Parents Television Council Slams Hollywood Critics of 'American Sniper' for "Callous Hypocrisy"
"Nobody within Hollywood was worried about what the impact of a character like Walter White would be, and Walter White was cooking meth and selling it to kids. … But now all of a sudden, we should be concerned about Clint Eastwood 'celebrating a killer'?"
Seth Rogen and Michael Moore may have backtracked from tweets that seemed to criticize American Sniper, but objections to the violent content of the movie from people in Hollywood has the Parents Television Council slamming the entertainment industry for what the organization's communications director Dan Isett calls "callous hypocrisy."
"Hollywood cannot have it both ways. It is intellectually dishonest to decry the impact of one film for its violence and 'glorification of a killer' while streaming enormous amounts of violent content into every living room in the country," Isett wrote in a blog post. "If Hollywood moguls are going to trash a film like American Sniper for 'glorifying violence,' then they have every right to do so. But where is the similar concern about the overwhelming amount of violence on television, night after night?"

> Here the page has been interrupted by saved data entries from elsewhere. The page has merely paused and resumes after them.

Simulation summary

## process e⁻ + SnCl3(OSiH3) → SnCl3⁻ + SiH3O (DEA, gas phase)
B2GP-PLYP-D3(BJ)//ωB97X-D3(BJ) results
remark: not checked against measurements
reaction threshold energy from thermochemistry at 0 K: -0.25 eV

## gas-phase dissociative electron attachment e⁻ + RhMe(CO)3 → Rh(CO)3 + CH3⁻
CCSD(T)//ωB97X-D3(BJ) results
remark: not checked against measurements
reaction threshold energy from thermochemistry at 0 K: 2.43 eV

## gas-phase dissociative ionization e⁻ + BMe2(NHMe) → BMe(NHMe)⁺ + CH3 + 2 e⁻
CCSD(T)//ωB97X-D3(BJ) results
remark: not checked against measurements
reaction threshold energy from thermochemistry at 0 K: 10.29 eV

## gas-phase dissociative ionization e⁻ + AlCl2(OSiMe3) → AlCl2⁺ + OSiMe3 + 2 e⁻
B2GP-PLYP-D3(BJ)//ωB97X-D3(BJ) results
remark: not checked against measurements
reaction threshold energy from thermochemistry at 0 K: 13.60 eV

## process e⁻ + IrI(CO)2 → IrI(CO)⁻ + CO (DEA, gas phase)
r2SCAN-D4//ωB97X-D3(BJ) results
remark: not checked against measurements
reaction threshold energy from thermochemistry at 0 K: -0.42 eV

## gas-phase dissociative ionization e⁻ + HfCp2Cl2 → HfCpCl2 + Cp⁺ + 2 e⁻
r2SCAN-D4//ωB97X-D3(BJ) results
remark: not checked against measurements
reaction threshold energy from thermochemistry at 0 K: 11.92 eV

## the gas-phase dissociative ionization e⁻ + Zn(NEt2) → Zn⁺ + NEt2 + 2 e⁻
ωB97M-V//ωB97X-D3(BJ) results
remark: not checked against measurements
reaction threshold energy from thermochemistry at 0 K: 9.82 eV

## formation of the TiH2Cl⁺/Cl⁻ ion pair (cation rearranged) in electron collisions with free TiH2Cl2 molecules
r2SCAN-D4//ωB97X-D3(BJ) results
remark: not checked against measurements
reaction threshold energy from thermochemistry at 0 K: 8.56 eV

## gas-phase dissociative ionization e⁻ + GeH2(NMe2) → GeH2 + NMe2⁺ + 2 e⁻
B2GP-PLYP-D3(BJ)//ωB97X-D3(BJ) results
remark: not checked against measurements; a ground state's spin is unsure; the ion is taken intact, though it has a lower isomer
reaction threshold energy from thermochemistry at 0 K: 11.00 eV

## the gas-phase dissociative ionization e⁻ + Si(O)MeCl → Si(O)Me + Cl⁺ + 2 e⁻
PBE0-D3(BJ)//ωB97X-D3(BJ) results
remark: not checked against measurements
reaction threshold energy from thermochemistry at 0 K: 17.48 eV

## gas-phase dissociative ionization e⁻ + Si(allyl)(OMe)3 → Si(OMe)3⁺ + allyl + 2 e⁻
B2GP-PLYP-D3(BJ)//ωB97X-D3(BJ) results
remark: not checked against measurements
reaction threshold energy from thermochemistry at 0 K: 9.39 eV

## the gas-phase ion-pair formation e⁻ + AlMe(NMe2) → Al(NMe2)⁺ + CH3⁻ + e⁻
B2GP-PLYP-D3(BJ)//ωB97X-D3(BJ) results
remark: not checked against measurements
reaction threshold energy from thermochemistry at 0 K: 9.46 eV

## production of SH⁻ plus AlH by dissociative attachment of a free electron to vapor-phase AlH(SH)
B2GP-PLYP-D3(BJ)//ωB97X-D3(BJ) results
remark: not checked against measurements
reaction threshold energy from thermochemistry at 0 K: 0.46 eV

## the gas-phase dissociative electron attachment e⁻ + SiH2(OH) → SiH(OH)⁻ + H
PBE0-D3(BJ)//ωB97X-D3(BJ) results
remark: not checked against measurements
reaction threshold energy from thermochemistry at 0 K: 1.98 eV

## gas-phase dissociative ionization e⁻ + TeHPh → TeH + Ph⁺ + 2 e⁻
PBE0-D3(BJ)//ωB97X-D3(BJ) results
remark: not checked against measurements
reaction threshold energy from thermochemistry at 0 K: 10.88 eV

## the gas-phase dissociative electron attachment e⁻ + WF3Cl2 → WF3Cl⁻ + Cl
ωB97M-V//ωB97X-D3(BJ) results
remark: not checked against measurements
reaction threshold energy from thermochemistry at 0 K: 0.93 eV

Specifically, Isett told The Hollywood Reporter he couldn't recall anyone in Hollywood complaining about TV shows centered on serial killers, like Hannibal or Dexter.
"If we're going to have a real discussion about media violence, and that's a worthwhile discussion to have, then let's have a real discussion about media violence — not simply use the violence and other material in this film as reason to hatchet it for what appear to be other reasons," Isett told THR.
He added: "What you are seeing is, 'Gosh, should we be making a movie that 'celebrates a killer?' when you never hear that criticism about all of the other movies and all of the other television shows that arguably celebrate a killer. That particular counterargument is never made within Hollywood itself; it's made by people like me."
Offering another example of an antihero Hollywood was seemingly unconcerned about glorifying, Isett said, "Nobody within Hollywood was worried about what the impact of a character like [Breaking Bad's] Walter White would be, and Walter White was cooking meth and selling it to kids. And nobody was concerned about that sort of thing because it was a different context. But now all of a sudden, we should be concerned about [American Sniper director] Clint Eastwood 'celebrating a killer' when the context is different? That's simply intellectually dishonest and it's time Hollywood was honest with itself."
American Sniper, which opened to $107 million over Martin Luther King Jr. Day weekend, stars Bradley Cooper as Chris Kyle, the most lethal sniper in U.S. history.